Here is a good question I just received:
I’ve been chewing on 1 Cor. 5:5 for these last days, and I can’t get assurance out of the final words “hand this man over to Satan for the destruction of the flesh, so that his spirit may be saved on the day of the Lord.” The more I read it, the more it tells me that one may lose his salvation and has to work to get it back. Any help?
The key is to let Scripture interpret Scripture.
From other passages we know that:
- Everlasting life cannot be lost (e.g., John 10:27-30; 11:26).
- Salvation in the NT often does not refer to regeneration (e.g., Matt 8:25; 14:30; Mark 15:30-31; Luke 1:71; 6:9; John 12:27; Acts 27:20, 31, 43).
- Often in the NT the expression being saved refers to being healthy (e.g., Matt 9:22; Mark 5:34; 10:52; 8:48; 17:19; 18:42; James 5:15).

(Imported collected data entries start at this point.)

Crystal, Space group, Case, Method, Volume per atom [Å³/atom]
TaNb2MoCo8, R3m, "(0001) biaxial strain, ε = +2%", DFT-PBEsol, 12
| Formula | Symmetry | Method | Cell length a [Å] | Unit-cell parameter c [Å] | Crystallographic density Dx [g cm⁻³] | Mean nearest-neighbour distance [Å] | Minimum nearest-neighbour distance [Å] |
|---|---|---|---|---|---|---|---|
| ordered GaAs0.2Sb0.8 | I-4 | DFT-PBEsol | 9.516 | 6.021 | 5.547 | 2.554 | 2.473 |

Sr2Pd5P2 [P4/mmm], neutral vacancy on the P sublattice (VP), 36 atoms per supercell; r²SCAN+D3(BJ)-ATM; density of states within about 0.4 eV of the Fermi level: 0.342 states/eV per atom
ω-WB2, Cd-on-W substitution (CdW), 1 in every 16 substituted; r2SCAN; density of states within about 0.4 eV of the Fermi level: 0.253 states/eV per atom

According to RPBE//r²SCAN+rVV10, the reaction In* + 3 HCl(g) + TMEDA(g) → In vacancy holding 3 H + InCl3(TMEDA)(g) (TMEDA = tetramethylethylenediamine) at a top In atom (originally bonded to 5 O) on adsorbate-free In2O3(111) (bixbyite) (lateral cell area of 1.78 nm²) (remark: not checked against measurements; the last uptake includes an O atom's return to its site) has a net reaction energy per atom removed of -2.48 eV. At the ωB97M-V//r²SCAN+rVV10 level, the etch reaction NiCl2(s) + C2H6(g) → NiCl(C2H5)(g) + HCl(g) of bulk crystalline NiCl2 (R-3m) (remark: only r2SCAN+rVV10 has a lab check's verdict; another spin state is close in energy) shows a net reaction energy per atom removed of 4.50 eV. At the ωB97M-V//r²SCAN+rVV10 level, the reaction Sc* + 3 F* + 3 Sn(acac)2(g) → Sc vacancy + Sc(acac)3(g) + 3 SnF(acac)(g) at a top Sc atom (originally bonded to 5 F) on ScF3(100) at its fivefold site (lateral cell area of 1.62 nm²) (remark: r2SCAN+rVV10 missed its lab check on which materials etch; the vacancy's form may be peculiar to r2SCAN+rVV10) shows a net reaction energy per atom removed of 3.50 eV. At the ωB97M-V//r²SCAN+rVV10 level, the etch reaction SnF4(s) + Hacac(g) → SnF3(acac)(g) + HF(g) of bulk crystalline SnF4 (I4/mmm) (remark: only r2SCAN+rVV10 has a lab check's verdict) shows a net reaction energy per atom removed of 1.44 eV. According to r²SCAN+rVV10, the reaction Al* + 3 F* + CO(g) → Al vacancy + AlF3(CO)(g) at a top Al atom (originally bonded to 5 F) on α-AlF3(01-12) (CN = 5 site) (lateral cell area of 1.92 nm²) (remark: not checked against measurements) has a net reaction energy per atom removed of 4.95 eV. At the HSE06-D3(BJ)//r²SCAN+rVV10 level, the reaction Al* + 3 F* + 3 C2H6(g) → Al vacancy + Al(C2H5)3(g) + 3 HF(g) at a top Al atom (originally bonded to 3 F and 3 O) on fluorine-passivated α-Al2O3(0001) with 10.2 fluorine atoms per nm² (surface: rebuilt, cell area: 1.37 nm²) (remark: r2SCAN+rVV10 missed its lab check on which materials etch; the starting site has a lower form; the surface has many rebuilt forms, and lower ones may exist) shows a net reaction energy per atom removed of 10.41 eV. According to rev-vdW-DF2//r²SCAN+rVV10, the reaction Hf* + 4 F* + 2 HCl(g) → Hf vacancy + HfF2Cl2(g) + 2 HF(g) at a top Hf atom (originally bonded to 6 F) on (100) HfF4 (lateral cell area of 1.52 nm²) (remark: r2SCAN+rVV10 missed its lab check on which materials etch) has a net reaction energy per atom removed of 3.11 eV. At the ωB97M-V//r²SCAN+rVV10 level, the reaction Cu* + I* + 2 CO(g) → Cu vacancy + CuI(CO)2(g) at a top Cu atom (originally bonded to 3 I) on (110) CuI (lateral cell area of 1.52 nm²) (remark: not checked against measurements; includes a rearrangement of the surface; the vacancy's form may be peculiar to r2SCAN+rVV10) shows a net reaction energy per atom removed of 2.21 eV.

r2SCAN+U run on PbNi3O6 [R3] finished: atomic volume = 10.4 Å³/atom
r2SCAN+rVV10 run on KMn4As3 (potassium manganese arsenide) [R-3m] finished: atomic volume = 21.8 Å³/atom
r2SCAN run on tetragonal γ-lithium aluminate finished: atomic volume = 10.4 Å³/atom [measured: volume = 10.52 Å³/atom (diffraction)]
r2SCAN run on ZrPdSb (zirconium palladium antimonide) [P4/nmm] finished: atomic volume = 20.1 Å³/atom [measured: ZrPdSb (Pnma): volume = 19.17 Å³/atom (diffraction)]
r2SCAN+rVV10 run on HISi2 [P3m1] finished: atomic volume = 23.3 Å³/atom
r2SCAN+rVV10 run on Br2CsISn [P4/mbm] finished: atomic volume = 40.0 Å³/atom
r2SCAN+rVV10 run on silicon monotelluride [R3m], no spin finished: atomic volume = 24.7 Å³/atom
r2SCAN+rVV10 run on BrITl2 [Amm2] finished: atomic volume = 35.7 Å³/atom
r2SCAN run on B2BeN2 [P3m1] finished: atomic volume = 6.5 Å³/atom
r2SCAN run on Th2CoOsSi2 (thorium cobalt osmium silicide) [Imm2] finished: atomic volume = 20.2 Å³/atom
rev-vdW-DF2 run on ZrPI [Pmmn] finished: atomic volume = 29.0 Å³/atom
r2SCAN+rVV10 run on Pb7O(BO3)(CO3)3(OH)3 [P63mc] finished: atomic volume = 13.6 Å³/atom [measured: volume = 14.21 Å³/atom (298 K, diffraction)]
* Li2Y2PaSe6 (No. 12): r2SCAN+rVV10 volume 25 Å³/atom
* AgGe2SiAs4 (No. 42): r2SCAN volume 23 Å³/atom
* BiInF4 (No. 141): r2SCAN volume 17 Å³/atom
* CoRuAl2 (No. 123): r2SCAN volume 12 Å³/atom
* FeCo3Zn2 (No. 65): r2SCAN volume 12 Å³/atom
* In2Ga3 (No. 166): r2SCAN volume 22 Å³/atom
* Ca2Rh4CuAs3 (No. 115): r2SCAN volume 17 Å³/atom
* C5H4ClGeNOS (No. 14): r2SCAN+rVV10 volume 13 Å³/atom [experiment: volume = 13.65 Å³/atom (100 K, diffraction)]
* Y2PdPt2 (No. 127): r2SCAN volume 21 Å³/atom
* TaFeSi2 (No. 71): r2SCAN volume 13 Å³/atom
* SrIn6Sn5 (Immm): r2SCAN volume 28 Å³/atom
* Mg4Pd7Si6 (No. 229): r2SCAN volume 15 Å³/atom
* Ti4Rh3Pd2 (No. 12): r2SCAN volume 15 Å³/atom
* Cr2Ti4O11 (No. 2): r2SCAN+U volume 10 Å³/atom
* Gd2YMg3AgAu2 (Amm2): r2SCAN volume 23 Å³/atom
* Sc4CoRh2 (R-3m): r2SCAN volume 18 Å³/atom
* ScMgCu10 (No. 47): r2SCAN volume 14 Å³/atom
* IrPd5Al6 (No. 71): r2SCAN volume 14 Å³/atom
* La4CuIn (No. 15): r2SCAN volume 31 Å³/atom
* C14H20ClN (No. 4): r2SCAN+rVV10 volume 9 Å³/atom
* SrC2 (No. 12): r2SCAN volume 19 Å³/atom [experiment: SrC2 (I4/mmm): volume = 19.09 Å³/atom (diffraction)]
* ScMn6Fe6 (No. 71): r2SCAN volume 13 Å³/atom
* MoPt14Zn (No. 123): r2SCAN volume 15 Å³/atom
* beta-Sr2CrO4: r2SCAN+U volume 15 Å³/atom [experiment: volume = 14.80 Å³/atom (diffraction)]
* ScPd8Sb2 (No. 12): r2SCAN volume 17 Å³/atom
* SrNi2In (P63/mmc): r2SCAN volume 22 Å³/atom
* Tl2HgBr8 (No. 12): r2SCAN+rVV10 volume 33 Å³/atom
* Pd2PtZn (No. 123): r2SCAN volume 15 Å³/atom
* Pb2Mn3(HPO4)2(PO4)2 (No. 14): r2SCAN+U volume 12 Å³/atom [experiment: volume = 12.29 Å³/atom (296 K, diffraction)]
* TlAgThBr6 (No. 163): r2SCAN+rVV10 volume 36 Å³/atom
* MgPd4Pt4 (No. 139): r2SCAN volume 15 Å³/atom
* PbCo(SeO4)2 (C2/m): r2SCAN+U volume 14 Å³/atom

| Compound | Space group | System | Method | Remark | Result |
|---|---|---|---|---|---|
| Ga₂AlAsN₂ | C222₁ | - | PBEsol | doubtful | hole mass (harmonic mean over directions) 0.306 m_e |
| Bi2Sb2STe5 | R3m | - | rev-vdW-DF2 | doubtful: the gap is so narrow that the bands may be inverted | hole mass (harmonic mean over directions) 0.146 m_e |
| Sr₂CoN₂O₈ | C2/m | - | r2SCAN | - | hole mass (harmonic mean over directions) 1.473 m_e; largest spin moment on one atom 2.633 μB |
| alpha-tellurium(IV) oxide | P4₁2₁2 | +3% biaxial strain in the (001) plane | SCAN+rVV10 | - | hole mass (harmonic mean over directions) 3.942 m_e; median energy of the optical transitions 6.139 eV; energy relative to the unstrained cell 7.062 meV/atom; mean in-plane stress, positive in tension 2.723 GPa |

- While some translations of 1 Cor 5:5 read, “the day of the Lord” (NIV, HCSB, ESV, NET), the majority of manuscripts and many translations read “the day of the Lord Jesus” (KJV, NKJV, NASB, RSV).
- Elsewhere in the NT, the expression “The day of the Lord Jesus” refers to the Judgment Seat of Christ (e.g., 1 Cor 1:8; 2 Cor 1:14; see also Phil 1:6, 10; 2:16; 2 Thess 2:2).

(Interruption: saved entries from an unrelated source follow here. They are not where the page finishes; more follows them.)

DFT results

compound, space group, system, theory, remark, result
InGaZnO4 in a low-density amorphous state at 4.75 g/cm³, -, "In atom (with a share of the trapped electrons; neighbours O at 2.19 and 2.44 Å; nearest metal Zn at 3.35 Å; 2.91 Å from the defect) at an O vacancy holding one H (charge -1; as H on metal; the missing O was bonded to 3 In; nearest metals In at 2.0 Å, In at 2.6 Å, In at 2.9 Å, Zn at 3.1 Å and In at 3.6 Å)", r²SCAN, "a learned potential made the glass; metals trap two of the electrons, and in HSE06 such forms are almost never as stable as charge +1", "gain ΔNs in sphere-integrated s-state occupation, referenced to the same atom in the defect-free system 0.41"
one adsorbed Ru atom on an W(100) substrate, -, -, r²SCAN+rVV10, the slab's magnetism may be an artefact, energy change upon incorporation by exchange with a surface atom 0.555 eV
aqueous cleavage of the Si-O bond of Si(OPO(OH)2)(OSiH3)2-OSiH3 (a cluster model of SiO2) by water (helped by H3PO4), -, "associative attack at 1 molar etchant, with 3 more water molecules included explicitly", ωB97M-V/C-PCM//B3LYP-D4, this method missed its lab check, "reactant-complex free energy at 25 °C, referenced to the free reactants 4.0 kJ/mol; activation free energy from the separated reactants to the first transition state (Si–O bond formation) at 25 °C 39.2 kJ/mol; free energy of intermediate 1 (adduct) at 25 °C with respect to the separated reactants 39.9 kJ/mol; G(TS2, 2 H transfers) − G(separated reactants) at 25 °C 34.6 kJ/mol; Gibbs free energy of the second intermediate (adduct) relative to the separated reactants at 25 °C 24.9 kJ/mol; relative Gibbs energy of intermediate 3 (adduct, 25 °C, separated reactants = 0) 37.5 kJ/mol"
anatase TiO2, I41/amd, "interstitial K, in the growth that favours it most, with chemical potentials relative to the elements of -1.66 eV for K", r²SCAN with HSE06 band edges + a hydrogenic model with r²SCAN's band mass, a lower state may be missing; not checked against measurements, ΔEf(q = 0) with the Fermi energy at the VBM 4.72 eV
an interstitial O2 molecule in amorphous Ga2O3, -, "at a site beside a void where it rests at charge 0 as a triplet O2 molecule, with O bonded to no metal, and O bonded to no metal, Fermi level at the conduction band minimum, against O2 gas", HISS, "a learned potential made the glass; not checked against measurements, and a related check on crystals missed; without dispersion; one site in one model", formation energy in charge state 0 0.91 eV; formation energy in charge state -1 -1.03 eV; formation energy in charge state -2 -2.49 eV
[MoO3(C2H4NO2)]- in aqueous media, -, "trigonal bipyramidal, singlet, ligand bound by 1 O on N and 1 carbonyl O, protonated at amide N; ligand, in any protonation state: acetohydroxamate", ωB97M-V/SMD//B3LYP-D4 with 12 explicit outer waters, -, Σq_IAO(outer H2O) -0.32 e
ScPtIn, P-62m, r2SCAN structure, r²SCAN + Boltzmann transport with a constant mean free path, this method missed its lab check; so anisotropic that a polycrystal's value can lie far from the mean, low-field Hall coefficient R0 for H ∥ a at T = 295 K 1.72 ×10⁻¹⁰ m³/C; low-field ordinary Hall coefficient RH at 295 K for B ∥ c 9.97 ×10⁻¹⁰ m³/C; orientationally averaged weak-field ordinary Hall coefficient at 295 K 4.47 ×10⁻¹⁰ m³/C
a-SiO2 (4.1 OH/nm²), -, "methoxo(methyl)bis(methylcyclopentadienyl)hafnium adsorbed on a full inhibitor layer of bis(dimethylamino)dimethylsilane (bound by SiMe2(NMe2)2 + H* → SiC4H12N* + C2H7N; 2.1 per nm²), less one molecule per cell,, cell footprint 1.45 nm², gas pressure set to 10 Pa", transition-state theory on ωB97M-V//r²SCAN+rVV10, not checked against measurements; one patch of a glass that a learned potential made; the reference layer relaxed to a lower form; the slab has a lower form; with estimated vibrations, "common logarithm of the fraction of sites occupied by the intact molecule at equilibrium at 250 °C, disregarding reactions -5.7"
Calculated properties

crystal  space group  case  method  result
GeTe  Cmcm  -  r2SCAN+rVV10  E$_{exf}$ 24.3 meV Å⁻²; E$_{exfol}$/atom 109 meV atom⁻¹; exfoliation energy from a more stable stacking 29.2 meV Å⁻²
Ru$_2$B$_3$  P6$_3$/mmc  (0001) slab, top layer half a plane of B, then Ru, B and B  r2SCAN meta-GGA  E$_{vac}$ − E$_F$ 5.43 eV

Simulation summary

Boltzmann transport at a constant relaxation time (r2SCAN's bands fitted to HSE06's, with spin-orbit coupling) run on orthorhombic silver indium sulfide, temperature: 600, bands: hse06, doping: 19 finished: thermopower at 600 K for 10¹⁹ cm⁻³ hole doping within the constant scattering time approximation = 469 μV/K, hole inertial (conductivity) effective mass at 600 K for p = 10¹⁹ cm⁻³ = 1.34 m_0, Fermi surface complexity factor at a hole concentration of 10¹⁹ cm⁻³ and 600 K = 1.7, p-type PF_max (600 K, τ = 10 fs) = 26.3 μW/(cm K²), p-type PF_max (best axis, 600 K, τ = 10 fs) = 34.2 μW/(cm K²), p-type power factor anisotropy at 600 K (best-axis peak over worst-axis value at the same doping) = 1.6
Boltzmann transport at a constant relaxation time (r2SCAN's bands fitted to HSE06's, with spin-orbit coupling) run on digallium pentatelluride (Ga2Te5) (space group No. 87), temperature: 600, bands: hse06, doping: 19 finished: thermopower at 600 K for 10¹⁹ cm⁻³ hole doping within the constant scattering time approximation = 486 μV/K, hole inertial (conductivity) effective mass at 600 K for p = 10¹⁹ cm⁻³ = 0.53 m_0, Fermi surface complexity factor at a hole concentration of 10¹⁹ cm⁻³ and 600 K = 8.5, p-type PF_max (600 K, τ = 10 fs) = 58.4 μW/(cm K²), p-type PF_max (best axis, 600 K, τ = 10 fs) = 79.0 μW/(cm K²), p-type power factor anisotropy at 600 K (best-axis peak over worst-axis value at the same doping) = 4.6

| crystal | symmetry | system | functional | remark | result |
|---|---|---|---|---|---|
| rhombohedral BaPdAg$_2$In$_4$(10$\bar{1}$0) slab | R$\bar{3}$m | 4.0 Å thick | DFT-HSE06 | doubtful: it includes the strain energy of another functional's geometry | surface energy 0.7 J/m2 |
| tetragonal Rh$_4$Co$_5$(100) slab | I4/mmm | 7.7 Å thick | HISS | - | computed band gap 0.0 eV |
| Mn$_2$Fe$_3$Al$_4$ | - | (10$\bar{1}$0)-cut slab, with a thickness of about 14 Å, orientation given in the ordered crystal's own axes | optB88-vdW | - | density of states within about 0.2 eV of the Fermi level 0.827 states/eV per atom; spin polarisation near the Fermi level -19.79 %; largest spin moment on one atom 3.398 μB |
| orthorhombic Ni$_2$AuZn(100) slab | Pmmn | 10.6 Å thick | GAM | - | work function 4.7 eV |
| orthorhombic La$_4$AsPTe$_2$ | Pmm2 | - | DFT-r2SCAN | - | mean distance from P to its 6 nearest neighbours 3.037 Å |
| monoclinic ZrTiSe$_2$Te$_2$ | P2/m | - | r2SCAN+SOC | doubtful: it includes the strain energy of another functional's geometry | formation energy -1.2 eV/atom |
| tetragonal Ir$_2$CuZn(110) slab | P4mm | 7.7 Å thick | DFT-PBEsol | - | work function 5.1 eV |
| BaSrMgHgN | Pmmm | - | DFT (LDA) | - | density of states within about 0.4 eV of the Fermi level 0.605 states/eV per atom |
| LaRuSbO6 | P312 | (11-20) surface, 5.3 Å film | DFT-r2SCAN | - | ionization energy 6.0 eV |
| cubic Mo$_6$PtGa | Pm$\bar{3}$ | V$_\text{Pt}^{0}$, simulation box of 32 atoms | r2SCAN-L | - | density of states within about 0.4 eV of the Fermi level 0.783 states/eV per atom |
| hexagonal YZrB$_4$(11$\bar{2}$0) slab | P6/mmm | 6.4 Å thick | HSEsol | doubtful: it includes the strain energy of another functional's geometry | surface energy 3.3 J/m2 |
| tetragonal Sr$_2$ScSbO$_6$ | I4/m | Sb$_\text{Sr}^{0}$, simulation box of 30 atoms | LC-ωPBE | - | computed gap between filled and empty levels 6.469 eV; net spin moment of the cell 1 μB; largest spin moment on one atom 0.247 μB |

- Thus the words “that his spirit may be saved on the day of the Lord Jesus” refers to being spiritually healthy at the Judgment Seat of Christ.
The reader is thus correct that this future salvation is not guaranteed. Of course, it cannot be lost since we do not have it yet. The only way to be spiritually healthy at the Bema is to endure in the faith (2 Tim 2:12; 1 John 2:28). The salvation of 1 Cor 5:5 is a potential future salvation, not an actual present salvation (unlike Eph 2:5, 8, which is a past salvation with an abiding result).

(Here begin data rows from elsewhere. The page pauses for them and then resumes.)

Calculated properties

- YbRbO2 [R-3m]: DFT-r2SCAN μ0M 0.18 T
- AuNiAgO4 [Imma]: r²SCAN+U μ0M 0.23 T, spin polarization at the Fermi level 34 %
- CoCu3K2F12 [P-1]: r²SCAN+U μ0M 0.093 T
- AmNaKF6 [P-1]: DFT-r2SCAN μ0M 0.46 T
- eta-Fe3Nb3N: DFT-r2SCAN μ0M 0.87 T, spin polarization at the Fermi level 89 %
- PaBi2Rb2S6 [C2/m]: r²SCAN+rVV10 μ0M 0.035 T
- Ti2NiGa [P4/mmm]: DFT-r2SCAN μ0M 0.033 T, spin polarization at the Fermi level 5 %
- Pd14Te [P-1]: DFT-r2SCAN μ0M 0.16 T, spin polarization at the Fermi level -57 %
- TiNi4Ir [F-43m]: DFT-r2SCAN μ0M 0.26 T, spin polarization at the Fermi level -33 %
- PtNi4W [F-43m]: DFT-r2SCAN μ0M 0.19 T, spin polarization at the Fermi level 6 %
- SrNi3Ir2 [Cmcm]: DFT-r2SCAN μ0M 0.23 T, spin polarization at the Fermi level -29 %
- PuMg2Rb3Cl9 [P-3m1]: r²SCAN+rVV10 μ0M 0.17 T
- Cs2TlPuBr6 [Pmmn]: r²SCAN+U μ0M 0.13 T
- Sc12Co6Zn [Im-3]: DFT-r2SCAN μ0M 0.026 T, spin polarization at the Fermi level -18 %
- Ir4Rh4Fe [I4/mmm]: DFT-r2SCAN μ0M 0.19 T, spin polarization at the Fermi level 10 %
- HfCr2S4 [C2/m]: DFT-r2SCAN μ0M 0.66 T, spin polarization at the Fermi level 55 %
Calculated properties

(100)-oriented In₄GaTe₄Se surface in Imm2, 8.5 Å film / DFT (PBEsol) / D(E) averaged from about 0.2 eV below to about 0.2 eV above EF: 0.441 states/eV per atom
(11-20)-oriented BaAg₂ surface in P6/mmm, 12.0 Å film / optB88-vdW / D(E) averaged from about 0.2 eV below to about 0.2 eV above EF: 0.379 states/eV per atom
(110)-oriented MgNb₂Rh₃ surface in P4/mmm, 6.2 Å film / BEEF-vdW / D(E) averaged from about 0.2 eV below to about 0.2 eV above EF: 0.896 states/eV per atom
(001)-oriented Mg₃WN₃ surface in Cmcm, 11.1 Å film / BLYP / D(E) averaged from about 0.2 eV below to about 0.2 eV above EF: 0.201 states/eV per atom
PtInF6 in C2/m, sheet, 1 layer / HSE06+D3(BJ) (remark: doubtful: the average over energy may be far from the value at the Fermi level itself, and can even change the other way) / D(E) averaged from about 0.2 eV below to about 0.2 eV above EF: 0.550 states/eV per atom
Hf₃Si₂ in P4/mbm / r²SCAN+SOC / D(E) averaged from about 0.2 eV below to about 0.2 eV above EF: 0.637 states/eV per atom
(001)-oriented TaVSi surface in Pnma, 7.8 Å film / DFT-LDA / D(E) averaged from about 0.2 eV below to about 0.2 eV above EF: 0.714 states/eV per atom
(11-20)-oriented Ta₄C₂N surface in R-3m, 7.8 Å film / BEEF-vdW / D(E) averaged from about 0.2 eV below to about 0.2 eV above EF: 0.596 states/eV per atom
(010)-oriented Y₃Cu₄Zn₂ surface in C2/m, 4.3 Å film / DFT (PBEsol) / D(E) averaged from about 0.2 eV below to about 0.2 eV above EF: 0.694 states/eV per atom
(001)-oriented Ti₃Nb₂ surface in I4/mmm, 14.5 Å film / r²SCAN+D3(BJ) / D(E) averaged from about 0.2 eV below to about 0.2 eV above EF: 1.657 states/eV per atom
Pd4Au5 in I4/mmm, (100) surface, 12.8 Å film / hybrid DFT (HSE06) (remark: doubtful) / D(E) averaged from about 0.2 eV below to about 0.2 eV above EF: 0.323 states/eV per atom
(100)-oriented Ti₂NiAl surface in I4/mmm, 4.1 Å film / DFT (r2SCAN) / D(E) averaged from about 0.2 eV below to about 0.2 eV above EF: 1.041 states/eV per atom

transition-state theory on rev-vdW-DF2//r²SCAN+rVV10 run on a-SiO2 (4.1 OH/nm²), reaction Ru(PhEt)(Et-chd) → Ru(PhEt)* + Et-chd (Ru(PhEt)(Et-chd) = (1-ethyl-1,4-cyclohexadiene)(ethylbenzene)ruthenium) at a full inhibitor layer of acetic acid (bound by AcOH + OH* → C2H3O2* + H2O; 3.4 per nm²), less one molecule per cell,, A = 1.45 nm², P = 10 Pa (remark: not checked against measurements; crowded by its periodic images; from a constrained structure, not a true saddle; one patch of a glass that a learned potential made; the constraint may raise the top; the slab has a lower form; the true top may be higher; with estimated vibrations) finished: Arrhenius activation energy of the reaction from the adsorbed state (250 °C) = 2.63 eV, log10 of the rate constant of the reaction from the adsorbed state in s⁻¹ (250 °C) = -12.2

The issue here is not salvation from eternal condemnation. That is a done deal the moment we first believed in Jesus for everlasting life (e.g., John 11:26; Eph 2:8-9). In contrast, being healthy at the Bema requires endurance.
Dwight Hunt says, “Salvation from eternal condemnation is not in view here since the man is a believer and is secure whether he repents or not…Paul’s desire is that this man would respond well to church discipline so that his spirit would be healthy at the Judgment Seat of Christ” (The Grace New Testament Commentary, Volume 2, s.v., “1 Corinthians,” p. 726).